Assume all $X$ variables are standardized by the correlation transformation, like you mentioned, unit length scaled version of $\mathbf{X}$. The standardized model does not change the correlation between $X$ variables. $VIF$ can be calculated when standardized transformation of the original linear model is made.
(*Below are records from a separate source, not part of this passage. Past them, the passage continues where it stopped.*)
DFT (PBE) predicts that Cu2InGaSe4 (I-42m) (+2.25% uniaxial strain along [001]) has a volume of 24.2 Å³/atom.

DFT (PBE) gives AlGaN2 (P3m1, trigonal) ([0001] axis strained by +3%, remaining dimensions unchanged) a calculated electronic band gap of 2.56 eV.

MACE-MPA-0 (machine-learned potential) gives HGaO2 (Pnnm, orthorhombic) an energy difference ΔE with respect to the Pmn21 phase of 9.82 meV per atom.

EAM (force field) predicts that Fe6PtNi5 (P4/mmm) (+1.6% uniaxial strain along [110]) has a volume of 11.5 Å³/atom.

PBE+D3(BJ) gives indium monotelluride (P63/mmc, hexagonal) a calculated electronic band gap of 0.24 eV. As measured, InTe (P63/mmc) has a band gap of 2.1 eV (film, 1 layer, scanning tunnelling spectroscopy).

PBE+D3(BJ) gives a two-dimensional crystal of BiSb3S6 (biaxially strained in plane by +1.6%) an energy difference ΔE with respect to the unstrained lattice of 3.567 meV per atom and a mean in-plane 2D stress (positive = tensile) of 1.256 N/m.

HSE06 hybrid DFT gives a sheet of CdNi2Br6 (+2% uniaxial strain in its plane, at right angles to a shortest lattice vector) an IP of 7.40 eV.

DFT (PBE) gives MnP-type iron monophosphide (Pnma, orthorhombic) (+4.5% (001) biaxial strain) a largest atomic spin magnetic moment of 0.762 μ_B. In the lab, unstrained FeP (MnP-type orthorhombic, helimagnetic, Pnma) shows an ordered moment of 0.46 μB (for Fe, neutron diffraction).

PBE+U predicts that FeLi4Te3O12 (P2, monoclinic) has a largest atomic spin magnetic moment of 4.300 μ_B.

DFT (PBEsol) predicts that SrCaHf2O6 (I-42m) (-2.4% biaxial strain in the (001) plane) (remark: doubtful) has a harmonic mean of the directional hole effective masses of 0.830 m₀.

DFT (PBEsol) gives B2AlN3 (P3m1, trigonal) a ΔE_f of -1.09 eV/atom.

DFT-LDA predicts that AlIn2P2As (Imm2, orthorhombic) (cell parameters taken from In2GaP2As) has a m_e* of 0.08 m₀.

DFT (PBEsol) predicts that Ni7Fe (C2/m, monoclinic) has a calculated electronic band gap of 0.00 eV.

PBE0@PBE predicts that Al2GaInSb4 (P-4m2, tetragonal) has a calculated minimum vertical band gap of 1.607 eV.

DFT (PBEsol) gives Ir3NdB2 (P6/mmm, hexagonal) a volume of 13.3 Å³/atom.

vdW-DF-C09 gives Bi4SnTe7 (P-3m1, trigonal) a m_e* of 0.11 m₀.

PW91 gives yttrium platinum bismuthide (F-43m, cubic) (under uniaxial strain of +0.8% in the [001] direction) a volume of 25.7 Å³/atom.

revPBE+D3(BJ) gives PbBa2 (Pnma, orthorhombic) (remark: doubtful: it includes the strain energy of another functional's geometry) a ΔE_f of -0.55 eV/atom. In the lab, PbBa2 (Pnma) shows a formation enthalpy of -201 kJ/mol.

DFT (PBEsol) gives Co2PAs (Pmc21, orthorhombic) a maximum distance from As to its first-shell neighbors of 2.386 Å.

DFT (PBE) predicts that AgRb4Cl5 (Immm, orthorhombic) has a volume of 33.8 Å³/atom.

DFT (PBEsol) gives NbTa3C4 (Cmmm, orthorhombic) (under uniaxial strain of -2% in the [010] direction) a DOS within ~0.2 eV of E_F of 0.332 states/eV per atom.

EAM (force field) gives PtFeNi6 (Fm-3m) (+0.75% biaxial strain in the (001) plane) a volume of 11.1 Å³/atom.

r2SCAN+SOC gives Ge2BiSb3Te8 (Pm, monoclinic) (-1.6% (001) biaxial strain) (remark: doubtful: the gap is so narrow that the bands may be crossed or inverted) a calculated electronic band gap of 0.04 eV.

r2SCAN meta-GGA predicts that MgGeO3 (P4mm) (at 1.5 GPa) (remark: doubtful) has a harmonic mean of the directional hole effective masses of 1.163 m₀.

DFT (PBE) predicts that SrRu2FeSn6 (Cmcm) has an a-axis length of 8.131 Å, a length of lattice vector b of 25.98 Å and a unit cell dimension c of 4.379 Å.

PBE+D3(BJ) predicts that BiAuTe2 (P3m1, trigonal) has a crystallographic density D_x of 8.415 g/cm3, a mean NN distance of 2.895 Å, a unit cell dimension c of 7.577 Å and a mean first-shell distance ⟨R⟩ for the Te site of 2.921 Å.

PET-OMat-S (machine-learned potential) gives CdI2-type ferrous iodide (remark: doubtful: it includes the strain energy of another functional's geometry) a ΔE_f of -0.20 eV/atom. When FeI2 (P-3m1) is measured, the formation enthalpy is -27 kcal/mol, or -0.39 eV/atom (298 K).

DFT (PBE) predicts that PbGe2SiO8 (C2, monoclinic) has a volume of 16.3 Å³/atom.

DFT (PBE) gives Al4AsSb3 (P-4m2, tetragonal) a lowest zone-center optical phonon frequency (negative if imaginary) of 58.67 cm⁻¹.

LAK gives Sn3Si (R3m, rhombohedral) (remark: doubtful) a DOS within ~0.2 eV of E_F of 0.030 states/eV per atom.

DFT (PBEsol) predicts that BiRbTe2 (P63/mmc, hexagonal) has a harmonic mean of the directional hole effective masses of 1.167 m₀, a Hill-averaged shear modulus G_H of 14.60 GPa, an aggregate Young's modulus Y (VRH) of 37.16 GPa, an elastic stiffness coefficient c11 of 44.54 GPa and an elastic stiffness coefficient c12 of 18.60 GPa.

DFT (PBEsol) predicts that HfMgSi2O7 (C2, monoclinic) has a harmonic mean of the directional hole effective masses of 2.342 m₀.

Let's denote the design matrix after standardized transformation as
\begin{align*}
\mathbf{X^*} = \begin{bmatrix} 1& X_{11}& \ldots &X_{1,p-1} \\ 1& X_{21}& \ldots &X_{2,p-1} \\ \vdots & \vdots & \vdots & \vdots \\ 1& X_{n1}& \ldots &X_{n,p-1} \\ \end{bmatrix}.
\end{align*}
Then
\begin{align*}
\mathbf{X^{*'}X^*} = \begin{bmatrix} n & \mathbf{0}' \\ \mathbf{0} & \mathbf{r}_{XX} \end{bmatrix},
\end{align*}
where $\mathbf{r}_{XX}$ is the correlation matrix of $X$ variables. We also know that
\begin{align*}
\sigma^2\{\hat{\beta}\}
& = \sigma^2 (\mathbf{X^{*'}X^*})^{-1}\\
& = \sigma^2 \begin{bmatrix} \frac{1}{n} & \mathbf{0}' \\ \mathbf{0} & \mathbf{r}^{-1}_{XX}. \end{bmatrix}\\
\end{align*}
$VIF_k$ for $k=1,2,\ldots,p-1$ is the $k$-th diagonal term of $\mathbf{r}^{-1}_{XX}$. We only need to prove this for $k = 1$ because you can permute the rows and columns of $r_{XX}$ to get the result for other $k$.
Let's define:
\begin{align*}
\mathbf{X}_{(-1)} = \begin{bmatrix} X_{12}&\ldots&X_{1,p-1} \\X_{22}&\ldots&X_{2,p-1}\\ \vdots & \vdots & \vdots \\ X_{n2}&\ldots&X_{n,p-1} \\ \end{bmatrix}, \mathbf{X}_1 = \begin{bmatrix} X_{11} \\ X_{21} \\ \vdots \\ X_{n1} \\ \end{bmatrix}.
\end{align*}
Note that both matrices are different from design matrices. Since we only care about the coefficients of $X$ variables, the $1$-vector of a design matrix can be ignored in our calculation. Hence, by using Schur's complement,
\begin{align*}
r^{-1}_{XX} (1,1)
& = (r_{11} - r_{1\mathbf{X}_{(-1)}} r^{-1}_{\mathbf{X}_{(-1)}\mathbf{X}_{(-1)}} r_{\mathbf{X}_{(-1)}1})^{-1} \\
& = (r_{11} - [r_{1\mathbf{X}_{(-1)}} r^{-1}_{\mathbf{X}_{(-1)}\mathbf{X}_{(-1)}}] r_{\mathbf{X}_{(-1)}\mathbf{X}_{(-1)}} [r^{-1}_{\mathbf{X}_{(-1)}\mathbf{X}_{(-1)}} r_{\mathbf{X}_{(-1)}1}])^{-1} \\
& = (1-\beta_{1\mathbf{X}_{(-1)}}' \mathbf{X}_{(-1)}' \mathbf{X}_{(-1)} \beta_{1\mathbf{X}_{(-1)}} )^{-1},
\end{align*}
where $\beta_{1\mathbf{X}_{(-1)}}$ is the regression coefficients of $X_1$ on $X_2, \ldots, X_{p-1}$ except the intercept. In fact, the intercept should be the origin, since all $X$ variables are standardized with mean zero.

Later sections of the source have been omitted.